To online learning advocates, the requirement seems reasonable. They say children need to be prepared for the world that awaits them after high school.
“There is still a live teacher. It may be at a distance, but that teacher is still instructing and interacting with the student,” said Susan Patrick, president of the International Association for K-12 Online Learning, a Washington-based nonprofit.
Kendra Wisenbaker, 28, is among those questioning the Idaho plan.
“The poor kids are guinea pigs,” said Wisenbaker, an elementary school teacher in Meridian, the state’s largest school district.
Like many of her students, Wisenbaker is on Facebook, and she spends several hours a day online. But when it comes to requiring her tech-savvy kids to learn in a virtual classroom once they enter high school, Wisenbaker is among Idaho teachers who aren’t so sure.
“I am a little conflicted, I am. It won’t work for every kid, and I think requiring it is a horrible idea,” said Wisenbaker, who also reasons that some students may thrive learning online. “But it shouldn’t be an option for saving money,” she said during an interview with The Associated Press.
In Idaho, members of the state Board of Education have said most of the opposition is directed at new education laws as a whole — not just the online requirements.
Nationwide, state legislatures tackled education policy this year and triggered protests from teachers over proposed changes to their collective bargaining rights, and how they are evaluated and paid. But Idaho has made some of the most sweeping changes, according to education experts.
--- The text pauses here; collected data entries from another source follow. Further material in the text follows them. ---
Calculated properties

1. Ni2PdSn (space group No. 194): DFT-LDA enthalpy of formation -0.19 eV/atom
2. La2RuPd (space group No. 123): rSCAN N(E) within ~0.2 eV of EF 0.290 states/eV per atom
3. TiSiC2 (space group P3m1), at 3 GPa: PBEsol+DMFT largest lasting magnetic moment of any d shell in the paramagnetic regime 0.000 Bohr magnetons, highest instantaneous on-site magnetic moment of the d electrons 1.461 Bohr magnetons
4. Pb4S2SeTe (space group P4mm), +3% uniaxial strain along [100]: DFT (PBEsol) E_strain 4.276 meV atom⁻¹, σ (uniaxial, tension positive) 1.437 GPa
5. Rh2Cu3 (space group No. 166), +1.5% biaxial strain in the (0001) plane, other dimensions held: r2SCAN meta-GGA lowest optical-branch frequency at the BZ center (negative for an imaginary mode) 68.81 cm⁻¹
6. CdPb5S2Se4 (space group No. 1): HISS+SOC volume per atom 28.1 A^3/atom
7. HInSe2 (space group No. 160): r2SCAN meta-GGA volume per atom 24.7 A^3/atom
8. Ir2SnGeSe8 (space group P-1): optPBE-vdW calculated E_gap 0.00 eV
9. Cu2SnS2Te (space group No. 44), at 12 GPa: HSE06 hybrid DFT volume per atom 19.9 A^3/atom
10. Sr2AgCuAs2 (space group No. 187): r2SCAN meta-GGA unit cell dimension a 4.407 Å, unit-cell edge length c 8.462 Å, crystal density 5.792 g/cm^3, ⟨dNN⟩ 2.795 Å
11. KLa2NbO6 (space group No. 12), +3% biaxial strain in the (010) plane: PET-OMat-S (machine-learned potential) lowest optical-branch frequency at the BZ center (negative for an imaginary mode) 78.82 cm⁻¹
12. Cu2MnTiS2Se2 (space group No. 42): DFT (PBEsol) (remark: not the ground state) lowest optical-branch frequency at the BZ center (negative for an imaginary mode) 43.88 cm⁻¹
13. KNaLiVSe4 (space group I-4): DD-r2SCANH calculated E_gap 2.40 eV
14. ZnGeSe3 (space group No. 148): r2SCAN meta-GGA enthalpy of formation -0.32 eV/atom
15. CuSiSbS (space group No. 160): r2SCAN meta-GGA (remark: without LO-TO splitting) highest-frequency Γ mode without LO–TO splitting 539 cm⁻¹
16. HfW2AlN4 (space group No. 156): DFT-LDA N(E) within ~0.2 eV of EF 0.506 states/eV per atom
17. Ga2AlBP4 (space group No. 156), +3% biaxial strain in the (10-10) plane, other dimensions held: PET-MAD-S 1.6 (machine-learned potential) (remark: without LO-TO splitting) highest-frequency Γ mode without LO–TO splitting 651 cm⁻¹
18. BaCaOS (space group No. 186): DFT (PBEsol) lowest optical-branch frequency at the BZ center (negative for an imaginary mode) 48.56 cm⁻¹, orientationally averaged electronic relative permittivity εr,∞ 4.059, directionally averaged long-wavelength refractive index 2.015, double refraction (ne − no) -0.012
19. V2IrC (space group No. 160), +1% uniaxial strain along [11-20], other dimensions held: HSE06 hybrid DFT (remark: without LO-TO splitting) highest-frequency Γ mode without LO–TO splitting 753 cm⁻¹
20. La2CuBiS5 (space group No. 46): DFT (PBEsol) electron band mass 0.55 m₀
21. Li3YSc2S3Te3 (space group P31m): DFT (PBEsol) enthalpy of formation -1.48 eV/atom
22. Mg2Sc2Cu (space group I4/mmm): r2SCAN meta-GGA lowest optical-branch frequency at the BZ center (negative for an imaginary mode) 120.6 cm⁻¹
23. CaMgZn (space group No. 107): DFT (PBEsol) volume per atom 23.4 A^3/atom
24. PtZn3 (space group No. 123): TPSS N(E) within ~0.2 eV of EF 0.277 states/eV per atom, average Fermi velocity 8.784 10⁵ m/s
25. CaLaSi2 (space group No. 63): r2SCAN+D3(BJ) volume per atom 24.3 A^3/atom
26. La2InGe (space group No. 123): DFT (PBEsol) (remark: doubtful) average Fermi velocity 3.461 10⁵ m/s
27. RuGa3 (space group No. 136): r2SCAN meta-GGA calculated minimum direct energy gap 0.917 eV
28. CsRbV2N4 (space group No. 216): PBEsol+SOC elastic Debye temperature θD 389.2 K
29. NbRuMo2 (space group No. 123): DFT (PBEsol) elastic stiffness constant C13 211.7 GPa, elastic stiffness constant C33 362.6 GPa, elastic stiffness constant C44 99.76 GPa, free-carrier plasma energy averaged over all directions 5.853 eV, ωp (basal plane) 5.665 eV, Drude ħω_p (c-axis component) 6.212 eV
30. HfTaAlC (space group No. 187), on the lattice of TiTaAlC: SCAN+rVV10 calculated E_gap 0.00 eV
31. CeTeH (space group P63/mmc): MACE-MPA-0 (machine-learned potential) enthalpy of formation -1.13 eV/atom
32. NiSi (space group No. 225): DFT (PBEsol) calculated E_gap 0.00 eV [experiment: NiSi (Pnma): band gap = 0 eV (a metal, no gap)]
First-principles data

With PBE, we obtain for a neutral hafnium antisite on the tantalum site (site 1 of 2) in HfTa$_{3}$C$_{4}$ (R$\bar{3}$m) (32-atom cell) a DOS within ~0.4 eV of E$_{F}$ of 0.283 states/eV per atom.
With PBEsol, we obtain for a sheet of NbSTe (R3m) (3 layers) (remark: doubtful) a work function of 4.95 eV.
Calculations on a neutral missing platinum atom in PtPdTe$_{4}$ (P2$_{1}$/c) (24-atom cell) with PBEsol yield an average outward breathing displacement of the defect's nearest neighbours of -0.063 Å and a max. displacement of host atoms of 0.095 Å.
Calculations on Ca$_{4}$SiI$_{2}$Br$_{2}$ (P$\bar{4}$2m) with rSCAN yield a calculated band gap of 0.57 eV.
With LDA (VWN), we obtain for MnAu$_{2}$Al(110) surface (Fm$\bar{3}$m) (9.0 Å film) a DOS within ~0.2 eV of E$_{F}$ of 0.496 states/eV per atom, a spin polarisation in the vicinity of the Fermi level of -29.16 % and a maximum local spin moment of 4.021 μ_B.
With PBEsol, we obtain for Hg$_{5}$STe$_{4}$ (Imm2) a ΔE$_{f}$ of -0.14 eV per atom.
With r2SCAN, we obtain for the (100) surface of PtCu2 (I4/mmm) (6.9 Å film) a mean nearest-neighbour distance of 2.477 Å, a z$_{max}$ − z$_{min}$ of the slab's atomic positions of 5.508 Å and a minimum distance between any two atoms of 2.386 Å.
Calculations on LiRuZn2 (Fm-3m) with PBE yield a DOS within ~0.4 eV of E$_{F}$ of 0.529 states/eV per atom.
As measured, bulk Ru (hexagonal, P63/mmc) has a band gap of 0 eV (a metal, no gap). With PBE, we obtain for the (10-10) surface of hcp Ru (P63/mmc) (14.1 Å film) a calculated band gap of 0.00 eV.
Calculations on Bi substituting for Si (site 1 of 2) in GeSi5N8 (I-4) (1 in 10) with PBE yield a net magnetic moment of the simulation cell (spin only) of 0.965 μ_B and a maximum local spin moment of 0.134 μ_B.
Calculations on a substitutional gallium impurity at the boron site in zinc-blende BSb (1 in 27) with PBEsol yield a substitution energy E$_{sub}$ of 0.29 eV.
With PBE, we obtain for marcasite-type OsP$_{2}$(010) surface (Pnnm) (11.8 Å film) (remark: doubtful: it includes the strain energy of another functional's geometry) a surface energy of 1.88 J/m2.
Calculations on ThCr2Si2-type BaRu$_{2}$As$_{2}$(101) surface (I4/mmm) (3.9 Å film) with LDA yield an ionisation energy of 4.52 eV.
Calculations on rock-salt MgS(001) surface (5.2 Å film) with PBEsol yield a calculated band gap of 3.26 eV.
Calculations on Lu(0001) surface (P6$_{3}$/mmc) (5.5 Å film) with PBEsol yield a DOS within ~0.2 eV of E$_{F}$ of 2.770 states/eV per atom.
With HSE06, we obtain for an ultrathin sheet of AgInI$_{4}$ (P2/m) (1 layer) an electron affinity χ of 4.65 eV.
With r²SCAN+rVV10, we obtain for Re$_{3}$Co (P6$_{3}$/mmc) a ΔE$_{f}$ of -0.01 eV per atom.
With PBE+D3(BJ), we obtain for 2H-WSSe (P63mc) a V/N of 18.6 Å^3/atom.
Calculations on an ultrathin sheet of BN (P$\bar{6}$m2) (4 layers) with rev-vdW-DF2 yield a directionally averaged hole effective mass (harmonic mean) of 0.929 m_0.
With revTPSS, we obtain for a neutral missing sulfur atom (site 2 of 2) in Cd$_{5}$S$_{2}$SeTe$_{2}$ (Cm) (30-atom cell) a calculated largest spacing between adjacent energy levels near the Fermi level of 0.672 eV and a calculated energy gap between occupied and unoccupied states of 0.672 eV.
With PBE0@PBE, we obtain for an ultrathin sheet of gamma-InSe (3 layers) an ionisation energy of 6.11 eV.
Calculations on Ga2Al4AsP2Sb3 (Pm) with HSE06 yield a calculated band gap of 1.14 eV.
Calculations on a neutral aluminum antisite on the arsenic site in Al$_{5}$P$_{4}$As (I$\bar{4}$) (40-atom cell) with PBEsol yield a net magnetic moment of the simulation cell (spin only) of 2 μ_B and a maximum local spin moment of 0.196 μ_B.
Calculations on SbAsNb2O8 (Pm) with MACE-MPA-0+D3(BJ) (machine-learned potential) yield a frequency of the highest optical mode at Γ in the computed cell of 850.4 1/cm.
With PBEsol, we obtain for Cu$_{2}$CdTiS$_{4}$(100) surface (I$\bar{4}$2m) (5.4 Å film) a surface energy of 0.73 J/m2.
Calculations on a neutral oxygen interstitial in In$_{4}$NPAs$_{2}$ (P1) (32-atom cell, from the pure elements) with PBEsol (remark: doubtful: it includes the strain energy of another functional's geometry) yield a defect formation enthalpy ΔH$_{f}$ of -1.91 eV.
With LDA, we obtain for Si$_{5}$C$_{2}$Ge$_{3}$(100) surface (Imm2) (3.5 Å film) (remark: doubtful: it includes the strain energy of another functional's geometry) a surface energy of 1.04 J/m2.
Calculations on HfNb$_{3}$S$_{8}$ (P$\bar{3}$m1) with optB88-vdW yield a DOS within ~0.4 eV of E$_{F}$ of 0.464 states/eV per atom.
In the lab, GaTe0.5Se0.5 (alloy, monoclinic, C2/m) shows a band gap of 1.8 eV (nanostructure, photoluminescence). With HSE06, we obtain for an ultrathin sheet of Ga$_{2}$TeSe (P$\bar{3}$m1) (1 layer) a calculated minimum direct energy gap of 2.062 eV.
Calculations on the (10$\bar{1}$1) face of akimotoite (MgSiO$_{3}$) (R$\bar{3}$) (8.0 Å film) with PBE0@PBE yield an electron affinity χ of 1.68 eV.
With PET-OMAD-S (machine-learned potential), we obtain for the (110) surface of gamma-CuBr (F-43m) (4.0 Å film) a surface energy of 0.12 J/m2.
With PBEsol, we obtain for θ-TaN(11$\bar{2}$0) surface (P$\bar{6}$m2) (10.2 Å film) a DOS within ~0.2 eV of E$_{F}$ of 0.430 states/eV per atom.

The state is introducing teacher merit pay, limiting union bargaining rights and shifting money from salaries toward changes such as more classroom technology, as part of the changes backed by public schools chief Tom Luna and the governor.
The overhaul has drawn heavy criticism, including from educators. But to others, Luna is changing a system that was badly broken and they have commended him for restructuring how Idaho’s scarce education dollars are spent.
A group seeking to recall Luna over the education changes failed to collect enough voter signatures earlier this year, but parents and teachers who want to overturn the new laws did meet a June deadline to put three repeal measures on the November 2012 ballot.